Would you please copy the part of the material below that opens with the line containing "Ga<sub>4</sub>TeSe<sub>3</sub> in Pmn2<sub>1</sub>" and closes with the line containing "Ba<sub>2</sub>Cd<sub>2</sub>Sb<sub>3</sub> in C2/m, In"? Copy it exactly, and only it.

Given data:

++++++++++++++++++++

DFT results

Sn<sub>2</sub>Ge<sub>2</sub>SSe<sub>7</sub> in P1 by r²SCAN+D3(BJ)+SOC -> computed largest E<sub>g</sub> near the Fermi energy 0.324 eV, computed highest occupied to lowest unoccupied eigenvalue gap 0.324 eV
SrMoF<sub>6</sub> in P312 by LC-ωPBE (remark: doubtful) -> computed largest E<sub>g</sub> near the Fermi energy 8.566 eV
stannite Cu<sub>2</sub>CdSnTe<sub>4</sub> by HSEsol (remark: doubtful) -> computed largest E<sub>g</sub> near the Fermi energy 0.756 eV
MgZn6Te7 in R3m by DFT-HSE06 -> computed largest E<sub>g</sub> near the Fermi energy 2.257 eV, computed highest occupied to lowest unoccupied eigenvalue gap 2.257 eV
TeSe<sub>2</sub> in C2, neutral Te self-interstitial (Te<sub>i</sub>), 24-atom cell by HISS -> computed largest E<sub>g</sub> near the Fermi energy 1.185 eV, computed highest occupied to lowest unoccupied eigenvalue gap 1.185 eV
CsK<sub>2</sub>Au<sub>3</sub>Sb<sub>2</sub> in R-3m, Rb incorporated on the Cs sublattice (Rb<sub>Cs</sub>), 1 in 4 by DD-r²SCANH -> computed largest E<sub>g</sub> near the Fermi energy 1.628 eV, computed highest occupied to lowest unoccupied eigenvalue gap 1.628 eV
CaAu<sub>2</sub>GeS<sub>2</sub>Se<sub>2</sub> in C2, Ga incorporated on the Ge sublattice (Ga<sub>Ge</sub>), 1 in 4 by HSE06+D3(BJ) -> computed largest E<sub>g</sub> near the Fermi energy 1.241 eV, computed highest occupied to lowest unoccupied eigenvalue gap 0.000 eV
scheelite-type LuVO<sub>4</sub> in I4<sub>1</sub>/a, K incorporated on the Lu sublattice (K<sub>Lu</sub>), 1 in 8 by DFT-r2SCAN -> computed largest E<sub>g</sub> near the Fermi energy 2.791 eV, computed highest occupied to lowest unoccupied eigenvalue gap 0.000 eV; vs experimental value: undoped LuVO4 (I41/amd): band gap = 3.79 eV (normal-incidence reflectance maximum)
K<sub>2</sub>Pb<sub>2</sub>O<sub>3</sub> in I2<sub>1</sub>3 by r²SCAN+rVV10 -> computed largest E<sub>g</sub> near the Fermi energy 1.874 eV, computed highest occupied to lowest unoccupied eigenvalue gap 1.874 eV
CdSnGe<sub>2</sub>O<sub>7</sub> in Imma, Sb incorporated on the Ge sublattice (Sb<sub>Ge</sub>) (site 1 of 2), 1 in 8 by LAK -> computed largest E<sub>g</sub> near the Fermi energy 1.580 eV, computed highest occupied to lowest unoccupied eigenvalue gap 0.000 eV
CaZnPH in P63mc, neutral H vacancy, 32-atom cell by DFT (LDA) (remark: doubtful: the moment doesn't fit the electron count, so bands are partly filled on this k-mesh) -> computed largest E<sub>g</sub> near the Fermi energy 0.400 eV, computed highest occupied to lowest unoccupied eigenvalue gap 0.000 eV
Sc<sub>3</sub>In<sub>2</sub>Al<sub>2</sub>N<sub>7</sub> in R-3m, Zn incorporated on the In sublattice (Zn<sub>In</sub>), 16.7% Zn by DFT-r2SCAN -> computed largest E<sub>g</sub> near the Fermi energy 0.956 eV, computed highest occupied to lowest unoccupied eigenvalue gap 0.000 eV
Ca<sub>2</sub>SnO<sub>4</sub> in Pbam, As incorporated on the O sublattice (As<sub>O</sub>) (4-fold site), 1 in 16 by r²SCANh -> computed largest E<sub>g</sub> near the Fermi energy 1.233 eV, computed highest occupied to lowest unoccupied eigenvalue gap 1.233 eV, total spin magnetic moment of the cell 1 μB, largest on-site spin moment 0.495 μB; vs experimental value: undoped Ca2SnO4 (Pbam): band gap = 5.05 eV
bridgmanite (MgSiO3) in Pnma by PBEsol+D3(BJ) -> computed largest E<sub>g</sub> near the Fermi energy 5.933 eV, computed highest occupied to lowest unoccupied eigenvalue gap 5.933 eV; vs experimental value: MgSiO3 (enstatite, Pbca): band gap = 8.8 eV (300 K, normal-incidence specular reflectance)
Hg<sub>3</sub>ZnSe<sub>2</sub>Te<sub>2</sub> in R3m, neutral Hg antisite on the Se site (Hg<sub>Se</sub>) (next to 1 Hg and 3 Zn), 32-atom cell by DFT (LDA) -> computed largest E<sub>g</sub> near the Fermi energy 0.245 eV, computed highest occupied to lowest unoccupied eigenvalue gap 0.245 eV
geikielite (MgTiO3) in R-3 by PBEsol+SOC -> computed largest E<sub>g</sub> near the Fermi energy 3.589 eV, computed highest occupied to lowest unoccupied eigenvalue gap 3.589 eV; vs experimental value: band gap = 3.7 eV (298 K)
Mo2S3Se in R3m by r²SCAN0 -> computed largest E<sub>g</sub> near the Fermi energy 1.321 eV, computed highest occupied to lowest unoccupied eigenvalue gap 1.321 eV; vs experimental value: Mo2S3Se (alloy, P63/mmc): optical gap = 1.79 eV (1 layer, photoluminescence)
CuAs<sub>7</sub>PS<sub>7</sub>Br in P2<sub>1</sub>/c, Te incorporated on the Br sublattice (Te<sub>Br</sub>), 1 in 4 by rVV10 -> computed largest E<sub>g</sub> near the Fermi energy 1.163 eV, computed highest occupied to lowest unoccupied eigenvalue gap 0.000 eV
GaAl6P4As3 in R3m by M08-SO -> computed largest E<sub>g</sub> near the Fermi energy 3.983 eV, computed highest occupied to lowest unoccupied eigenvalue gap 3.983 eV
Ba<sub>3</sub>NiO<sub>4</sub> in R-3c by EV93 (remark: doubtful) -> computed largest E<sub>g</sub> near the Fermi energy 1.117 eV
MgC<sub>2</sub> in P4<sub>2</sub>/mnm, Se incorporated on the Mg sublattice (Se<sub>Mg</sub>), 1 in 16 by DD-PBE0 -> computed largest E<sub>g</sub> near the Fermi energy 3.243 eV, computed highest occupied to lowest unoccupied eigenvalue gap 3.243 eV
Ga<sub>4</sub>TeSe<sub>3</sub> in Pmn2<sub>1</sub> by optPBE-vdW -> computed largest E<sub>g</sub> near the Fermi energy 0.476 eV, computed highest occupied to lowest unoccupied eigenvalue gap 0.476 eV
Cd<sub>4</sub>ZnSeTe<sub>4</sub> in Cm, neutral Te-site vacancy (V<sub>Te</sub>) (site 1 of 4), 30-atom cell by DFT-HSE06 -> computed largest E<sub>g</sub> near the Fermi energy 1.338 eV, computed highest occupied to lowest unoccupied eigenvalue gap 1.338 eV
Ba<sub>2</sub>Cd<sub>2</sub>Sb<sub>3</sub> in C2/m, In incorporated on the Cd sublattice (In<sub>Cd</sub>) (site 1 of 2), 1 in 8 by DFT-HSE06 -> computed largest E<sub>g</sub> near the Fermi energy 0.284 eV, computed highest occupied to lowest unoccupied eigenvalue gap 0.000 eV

++++++++++++++++++++

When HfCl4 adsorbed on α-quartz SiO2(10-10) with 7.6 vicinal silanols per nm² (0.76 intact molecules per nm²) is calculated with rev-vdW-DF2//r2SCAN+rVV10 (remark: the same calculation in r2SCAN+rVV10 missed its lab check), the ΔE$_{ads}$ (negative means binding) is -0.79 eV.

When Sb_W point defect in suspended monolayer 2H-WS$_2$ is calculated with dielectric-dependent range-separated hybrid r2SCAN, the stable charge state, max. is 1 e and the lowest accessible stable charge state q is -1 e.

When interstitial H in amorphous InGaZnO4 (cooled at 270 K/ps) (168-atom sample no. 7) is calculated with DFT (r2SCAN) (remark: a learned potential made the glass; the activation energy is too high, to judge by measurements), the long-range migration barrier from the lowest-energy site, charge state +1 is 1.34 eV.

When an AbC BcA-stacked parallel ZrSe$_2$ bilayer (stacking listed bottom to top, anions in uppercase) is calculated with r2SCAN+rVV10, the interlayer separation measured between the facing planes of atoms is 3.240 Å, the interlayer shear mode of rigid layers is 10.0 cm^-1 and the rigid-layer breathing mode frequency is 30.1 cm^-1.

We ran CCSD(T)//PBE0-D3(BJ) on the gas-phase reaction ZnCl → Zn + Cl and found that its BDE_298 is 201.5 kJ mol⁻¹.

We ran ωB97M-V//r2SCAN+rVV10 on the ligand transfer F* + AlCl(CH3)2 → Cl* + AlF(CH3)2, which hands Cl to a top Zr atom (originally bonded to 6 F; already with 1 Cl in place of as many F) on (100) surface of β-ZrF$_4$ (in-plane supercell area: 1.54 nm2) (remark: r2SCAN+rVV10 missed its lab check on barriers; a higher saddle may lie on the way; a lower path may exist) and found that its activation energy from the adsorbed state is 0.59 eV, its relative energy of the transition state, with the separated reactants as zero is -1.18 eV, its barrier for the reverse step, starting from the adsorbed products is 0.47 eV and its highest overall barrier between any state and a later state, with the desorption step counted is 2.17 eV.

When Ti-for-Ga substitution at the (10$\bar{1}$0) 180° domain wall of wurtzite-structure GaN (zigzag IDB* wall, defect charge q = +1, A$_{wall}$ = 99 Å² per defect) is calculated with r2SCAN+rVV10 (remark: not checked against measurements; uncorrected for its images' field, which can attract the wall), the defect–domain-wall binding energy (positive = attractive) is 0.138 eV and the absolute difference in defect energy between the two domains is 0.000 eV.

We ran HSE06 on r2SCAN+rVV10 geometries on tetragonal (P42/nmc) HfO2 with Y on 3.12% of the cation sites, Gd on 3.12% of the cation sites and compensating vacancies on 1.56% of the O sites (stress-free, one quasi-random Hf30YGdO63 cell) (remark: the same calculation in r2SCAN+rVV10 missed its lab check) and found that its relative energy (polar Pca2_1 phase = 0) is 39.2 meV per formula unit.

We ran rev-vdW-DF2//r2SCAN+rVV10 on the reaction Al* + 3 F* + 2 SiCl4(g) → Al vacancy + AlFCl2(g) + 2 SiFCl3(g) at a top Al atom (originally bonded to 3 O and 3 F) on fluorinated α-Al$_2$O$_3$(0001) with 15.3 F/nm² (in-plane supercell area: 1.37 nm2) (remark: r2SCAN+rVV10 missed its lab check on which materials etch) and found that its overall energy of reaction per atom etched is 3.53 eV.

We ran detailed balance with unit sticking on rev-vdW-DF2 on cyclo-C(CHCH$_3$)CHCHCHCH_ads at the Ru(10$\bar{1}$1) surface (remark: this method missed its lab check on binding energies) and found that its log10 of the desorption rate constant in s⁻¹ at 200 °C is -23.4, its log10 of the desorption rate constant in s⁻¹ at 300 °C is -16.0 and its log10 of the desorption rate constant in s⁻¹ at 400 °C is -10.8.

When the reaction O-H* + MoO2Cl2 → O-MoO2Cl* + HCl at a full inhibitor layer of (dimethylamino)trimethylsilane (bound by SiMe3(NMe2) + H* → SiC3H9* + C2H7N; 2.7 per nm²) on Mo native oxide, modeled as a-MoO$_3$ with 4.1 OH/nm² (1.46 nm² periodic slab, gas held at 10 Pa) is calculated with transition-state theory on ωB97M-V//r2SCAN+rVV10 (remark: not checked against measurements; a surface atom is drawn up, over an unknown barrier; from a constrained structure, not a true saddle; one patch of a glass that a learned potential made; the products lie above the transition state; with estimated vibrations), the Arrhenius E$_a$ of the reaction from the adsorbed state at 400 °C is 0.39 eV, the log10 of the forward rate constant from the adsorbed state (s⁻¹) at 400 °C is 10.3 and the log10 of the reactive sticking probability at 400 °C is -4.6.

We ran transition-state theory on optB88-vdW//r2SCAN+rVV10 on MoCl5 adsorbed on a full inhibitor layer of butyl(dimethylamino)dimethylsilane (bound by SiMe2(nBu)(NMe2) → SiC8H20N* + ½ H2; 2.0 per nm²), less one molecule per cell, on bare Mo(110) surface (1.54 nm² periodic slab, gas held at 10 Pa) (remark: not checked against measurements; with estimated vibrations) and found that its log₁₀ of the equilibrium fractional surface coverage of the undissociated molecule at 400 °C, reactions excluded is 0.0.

++++++++++++++++++++

Written answer:
Ga<sub>4</sub>TeSe<sub>3</sub> in Pmn2<sub>1</sub> by optPBE-vdW -> computed largest E<sub>g</sub> near the Fermi energy 0.476 eV, computed highest occupied to lowest unoccupied eigenvalue gap 0.476 eV
Cd<sub>4</sub>ZnSeTe<sub>4</sub> in Cm, neutral Te-site vacancy (V<sub>Te</sub>) (site 1 of 4), 30-atom cell by DFT-HSE06 -> computed largest E<sub>g</sub> near the Fermi energy 1.338 eV, computed highest occupied to lowest unoccupied eigenvalue gap 1.338 eV
Ba<sub>2</sub>Cd<sub>2</sub>Sb<sub>3</sub> in C2/m, In incorporated on the Cd sublattice (In<sub>Cd</sub>) (site 1 of 2), 1 in 8 by DFT-HSE06 -> computed largest E<sub>g</sub> near the Fermi energy 0.284 eV, computed highest occupied to lowest unoccupied eigenvalue gap 0.000 eV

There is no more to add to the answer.